What is ABC's relationship with the American Bankruptcy Institute (ABI) and the Commercial Law League of America (CLLA)?
Both organizations are sponsors of ABC, and ABC is considered the certifying organization for both entities. While ABC values its strong relationship with both organizations, ABC is incorporated as a separate non-profit organization.
Does my state recognize certification?
Please refer to the section of the ABC website regarding State Approaches to Certification.
What is the total cost to become certified?
There is an application fee of $495 which must be paid prior to sitting for the exam. The exam fee is $125. For the entire ABC Fee Schedule, click here.
I want to get certified in 2 specialties. What is the fee for the 2nd application and exam?
The application fee for the 2nd specialty is $300. There is no exam fee for the 2nd specialty (unless the exam is taken in-office). The same fees would apply to a 3rd specialty ($300).
Can I take 2 exams in one day?
No. While all exams are offered on any given test date, an examinee can only take one exam in one day. All exams are allotted up to 6 hours, therefore, taking more than one exam would make for a very long day!
I want to get certified in both business and consumer bankruptcy. Am I required to complete the General Bankruptcy and Ethics Essay sections twice?
No. For example, if you take the entire business bankruptcy exam and pass it and then want to take the consumer exam, you would only need to complete the Consumer Sub-specialty Section of the exam (approximately 3 hours for 2 essay questions).
I am a consumer bankruptcy attorney with a high volume practice, and I rarely, if ever, handle DISPUTED bankruptcy cases. How do I meet the substantial involvement requirement of Rule 3.1.3 (a) which requires substantial participation in at least thirty adversary proceedings or contested cases?

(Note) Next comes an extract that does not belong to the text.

amorphous InGaZnO4 cooled from the melt at 3 K/ps, O atom (bonded to 2 In, 1 Ga and 1 Zn; 2.93 Å from the defect) at an O vacancy holding one H (charge -1; as H on metal; the missing O was bonded to 2 In and 1 Ga; nearest metals Ga at 1.7 Å, In at 1.8 Å, In at 2.2 Å, Ga at 3.3 Å and Zn at 3.5 Å) by HSE06 on r²SCAN geometries (remark: such values missed their lab check; a learned potential made the glass; it may ionize in a larger cell; metals trap two of the electrons, and in HSE06 such forms are almost never as stable as charge +1) => ¹⁷O C_Q -2.60 MHz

A high percentage of adversary matters settle and such situations certainly count towards this requirement. Looking at the range of matters covered by Federal Rules of Bankruptcy Procedure 7001 and 9014 many are standard issues that must be addressed by Motion, if not a Complaint, in many Chapter 13 proceedings. To name a few: reimbursement of fees, lien avoidance, extent of lien determination, exemptions, sale of property under 363, turnover of property, discharges, claim determination, Chapter 13 Plan confirmation, tax issues, payment terms, insurance issues, need to extend Chapter 13 Plan, dismissal of Plan, Plan modification, Plan priorities, and many others. Under any of these topics five matters may be listed. An attorney with a volume of cases may have to present fees to the Court under the review of the Chapter 13 Trustee, some lien perfection issues tend to crop up, as well as Plan modification if clients have a change in economic circumstances during the Plan period. It is not unusual to determine what aspects of a mortgage gets paid within and without a Plan which requires resolution of concerns raised formally or informally by the Chapter 13 Trustee.
Once I am certified, what will be required?
Each year, certified attorneys must return an Annual Statement and fee of $350 per specialty area ($50 discount provided for 2nd and 3rd specialties). By signing the Annual Statement, an attorney is verifying that they continue to meet the requirements for certification. If initially certified prior to September 1st, the new member will be required to complete the Annual Statement and pay the fee for the upcoming year, prior to December 31st. If initially certified after September 1st, the new member will be required to complete the Annual Statement only.
Every 5 years, a Recertification Application must be completed that requires submission of CLE hours and names of references. (Initial certification is valid for 4 years, but subsequent recertifications are valid for 5 years). The Recertification fee is $275 per specialty. Note that CLE hours are not submitted annually. There is no examination administered for Recertification.